Playing a sound file using the Default Output Audio Unit

Playing an audio file through Core Audio gives more flexibility on how audio data can be used. Core Audio removes several limitations that the Sound Manager imposes on audio in Mac OS X. Audio can now have higher resolutions and improved performance when processed using Core Audio. The Core Audio APIs provide easy interfaces to the hardware, codecs, and audio data giving a programmer a wide range of opportunities to be creative and produce quality audio.

This technote gives a walk through of how to play a small audio file without using the Public Utility C++ classes included in the Core Audio SDK. The purpose of this document is to expose the programmer to some essential Core Audio concepts using the Default Output Audio Unit. It covers usage of Audio Units, Audio Converters, and some Core Audio data structures used for holding audio data.





Playing a sound file through Core Audio requires learning a few basic concepts. One of the most important concepts to understand is the role of an AudioUnit within Core Audio.

AudioUnits are a single processing unit that either is a source of audio data (for example, a software synthesizer), a destination of audio data (for example an AudioUnit that wraps an audio device), or both a source and destination, for example a DSP unit, such as a reverb, that takes audio data and processes or transforms this data. For more information on Audio units please refer to Audio and MIDI on Mac OS X .

This example will use an AudioUnit and an AudioConverter to convert audio data from a file format so it can be played and managed by Core Audio.

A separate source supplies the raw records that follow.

Values estimated by a neural network.

| formula | space group | method | cohesive energy per atom [eV/atom] |
|---|---|---|---|
| Ni4PtIr3 | C2/m, #12 | ML-r2SCAN meta-GGA | 5.71 |
| RhGa2Zn | Cmmm, #65 | ML-r2SCAN meta-GGA | 3.49 |
| Hf4InSnC2 | P-6m2 | ML-r2SCAN meta-GGA | 6.65 |
| CsAlZn2Te3O | P-1, #2 | ML-r2SCAN+rVV10 | 3.39 |
| BaIrCuZn | R3m | ML-r2SCAN meta-GGA | 3.84 |
| MnCoGaAl | I-4m2, #119 | ML-r2SCAN meta-GGA | 3.87 |
| In2AlAs3 | I-4m2, #119 | ML-r2SCAN meta-GGA | 3.27 |
| NbPdO4 | Cm, #8 | ML-r2SCAN+rVV10 | 5.59 |
| SrGa2Sb2 | P6_3/mmc, #194 | ML-r2SCAN+rVV10 | 3.31 |
| KAcCr2O8 | P-3m1, #164 | ML-r2SCAN meta-GGA | 5.30 |
| Ti2BO | P-6m2, #187 | ML-r2SCAN meta-GGA | 6.38 |
| In2GeS5 | P21/c | ML-r2SCAN+rVV10 | 3.69 |
| Y2HfGa9Ni2 | Immm | ML-r2SCAN meta-GGA | 4.08 |
| CrCuGe2 | Pmn21 | ML-r2SCAN+rVV10 | 3.94 |
| BaPb31Se32 | Pm-3m | ML-r2SCAN+rVV10 | 3.59 |
| Mn5Zn7 | I4mm, #107 | ML-r2SCAN meta-GGA | 2.29 |
| ordered Sc0.25In0.75N | Cm, #8 | ML-r2SCAN meta-GGA | 4.30 |
| Y5Zn5GaIr2Pt | P4mm | ML-r2SCAN meta-GGA | 4.34 |
| CaTc8Ru47 | P-6m2 | ML-r2SCAN meta-GGA | 6.27 |
| Nb27SiGe2 | P4/mbm, #127 | ML-r2SCAN meta-GGA | 6.31 |
| TlLuF6 | P4_2/mcm, #132 | ML-r2SCAN meta-GGA | 4.57 |
| Ca5V3O13 | P-6, #174 | ML-r2SCAN meta-GGA | 5.98 |
| Ta4O5 | I4/m, #87 | ML-r2SCAN meta-GGA | 7.54 |
| Y3Mg2As2PdZn | Amm2, #38 | ML-r2SCAN meta-GGA | 4.02 |
| As12O25 | P2_1/m, #11 | ML-r2SCAN+rVV10 | 4.16 |
| VAg3Pd5Ru3 | Im-3m | ML-r2SCAN meta-GGA | 4.31 |
| Pb6O(BO3)3F | Pbcm, #57 | ML-r2SCAN meta-GGA | 5.10 |
| LaNi2Au9 | I4_1/amd, #141 | ML-r2SCAN meta-GGA | 3.86 |
| ThSc2Au | Cmcm | ML-r2SCAN meta-GGA | 4.77 |
| Zr2N | P4/nmm, #129 | ML-r2SCAN+rVV10 | 6.95 |
| FeNb3O9 | C2/c, #15 | ML-r2SCAN meta-GGA | 6.43 |
| ZrIrSb | F-43m | ML-r2SCAN+rVV10 | 6.52 |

# ML estimates (not first-principles results)

We ran ML-DFT-r2SCAN on Al1 Zn8 (space group I4/mmm) and found that its Fermi-level DOS including spin-orbit effects is 0.29 per eV per atom.
We ran ML-DFT-r2SCAN on In5MgBi (space group P4/mmm) and found that its Fermi-level DOS including spin-orbit effects is 0.43 per eV per atom.
When Al1 Ga14 Mg1 (space group Amm2) is calculated with ML-DFT-r2SCAN, the Fermi-level DOS including spin-orbit effects is 0.36 per eV per atom.
We ran ML-r2SCAN+rVV10 on Bi2 Sc1 Sr1 (space group C2/c) and found that its Fermi-level DOS including spin-orbit effects is 0.37 per eV per atom.
When Bi6 Dy15 In5 Si6 (space group R3m) is calculated with ML-DFT-r2SCAN, the Fermi-level DOS including spin-orbit effects is 0.35 per eV per atom.
We ran ML-DFT-r2SCAN on Bi1 Ir3 La2 Rh4 (space group P-4m2) and found that its Fermi-level DOS including spin-orbit effects is 0.7 per eV per atom.
We ran ML-DFT-r2SCAN on Al3 Ni4 Ti2 (space group P-1) and found that its Fermi-level DOS including spin-orbit effects is 0.59 per eV per atom.
We ran ML-r2SCAN+rVV10 on S10 Ta1 W4 (space group R3m) and found that its Fermi-level DOS including spin-orbit effects is 0.24 per eV per atom.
# Surrogate-model predictions for materials that may not exist (not simulated directly)

hexagonal SrCa3 in P6/mmm by ML-r²SCAN → formation energy from the elements 0.03 eV atom⁻¹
Estimates, from a fitted model

# ML-estimated band gap E_g [eV]; ML-estimated compression modulus [GPa]; ML-estimated Debye characteristic temperature [K]; ML-estimated relative permittivity; ML-estimated volume per atom [Å³]
SrHgS2 = 2.17 41.1 200 15.8 25.9
Na2AgP = 1.24 31.9 260 15.4 21.9
C4S3F4 = 3.44 7.8 190 4.00 15.93
La2Hg0.1Cd0.9S4 = 2.47 68 240 17.2 24.6
NaZn2AsS5 = 2.65 33.7 270 9.2 22.2
Y4GeS4 = 0.97 72 360 15.9 23.7
BeCu2GeS3.9Te0.1 = 2.36 91 390 9.1 17.50
Hf0.85Ge0.15Se2 = 1.04 42.7 200 23.8 24.3
RbTe4SiBi = 0.90 16.2 130 21.6 36.3
AlCuNi0.08Se1.92 = 2.38 74 280 8.7 21.4
AgAl0.37Ga0.63S2 = 2.92 68 260 8.1 21.1
Na1.96ZnAg0.04Ge = 0.82 31.0 260 17.8 23.5
Ni0.83Fe0.17O = 3.63 188 580 12.5 9.34
CuBi(SbTe3)2 (P-31c, #163) = 0.32 34.3 150 61 30.8
Gd4TiSe3.98S0.02O4 = 0.32 81 270 28.0 19.53
CsCe2CuS4 (Cmcm, #63) = 1.79 42.9 230 12.5 26.7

# Approximate values from a learned model for real and hypothetical materials

Q: What does ML-r2SCAN+rVV10 give for the rhombohedral Ca2PI(10-14)/orthorhombic SrCO3(001) interface (remark: this method failed a lab check)?
A: The W_sep is 0.7 J/m^2.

Crystal, Space group, System, Functional, Remark, Result
Ra2Nb2O7, Cmcm, -, ML-r2SCAN, -, mean electron effective mass 1.08 electron masses
amorphous Si82Sr18 oxynitride with 15% N, -, -, ML-r2SCAN+rVV10, a learned potential made the glass, formation energy -2.73 eV/atom
Pm-3n Nb3Pt(100) on P-62m SrAs(10-10), -, -, ML-r2SCAN+rVV10, this method failed a lab check, work of separation 2.40 J/m²
Cs2Gd4Cu4S9, C2/m, -, ML-r2SCAN, -, bulk modulus 57 GPa
amorphous Mg75Nb15Sb10, -, -, ML-r2SCAN+rVV10, a learned potential made the glass, density 3.07 g/cm³
KCu2SiSe4, I-42m, -, ML-HSE06+D3, -, formation energy -0.57 eV per atom
Li2(NO3)(N3), Pmn21, -, ML-HSE06, -, predicted band gap 3.80 eV
P-6m2 WN(10-10) on F-43m ZnSe(110), -, -, ML-r2SCAN+rVV10, this method failed a lab check, work of separation 0.34 J/m²
SrSb4O11, P6322, -, ML-r2SCAN+U+rVV10, -, shear modulus 69 GPa
Ca2Ti2As2Te, I4/mmm, -, ML-r2SCAN, -, bulk modulus 59 GPa
"film of TiRe(100) (Pm-3m) on BP(110) (F-43m), fit 2", -, -, ML-r2SCAN+rVV10 with HSE06 band edges, this method failed a lab check, electron barrier 1.20 eV
ZnMoO4, C2/c, (001) surface, ML-r2SCAN+rVV10, -, surface energy 0.57 J/m²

Setting up the Default Output AudioUnit

AudioUnits are used for a variety of purposes; to generate, process, receive, or otherwise manipulate streams of audio. They can either be a source of data (for example, a software synthesizer), a destination of audio data (for example an AudioUnit serves as an interface to a Audio Device) or both. They are building blocks that may be used singly or connected together to form an audio signal graph. An AudioUnit is also a component, which is a piece of code that provides a defined set of services to one or more clients. A predefined AudioUnit in the AudioUnit framework is the Default Output AudioUnit, which is an interface to the device selected by the user in the sound preference panel. This AudioUnit can easily be constructed by using a ComponentDescription.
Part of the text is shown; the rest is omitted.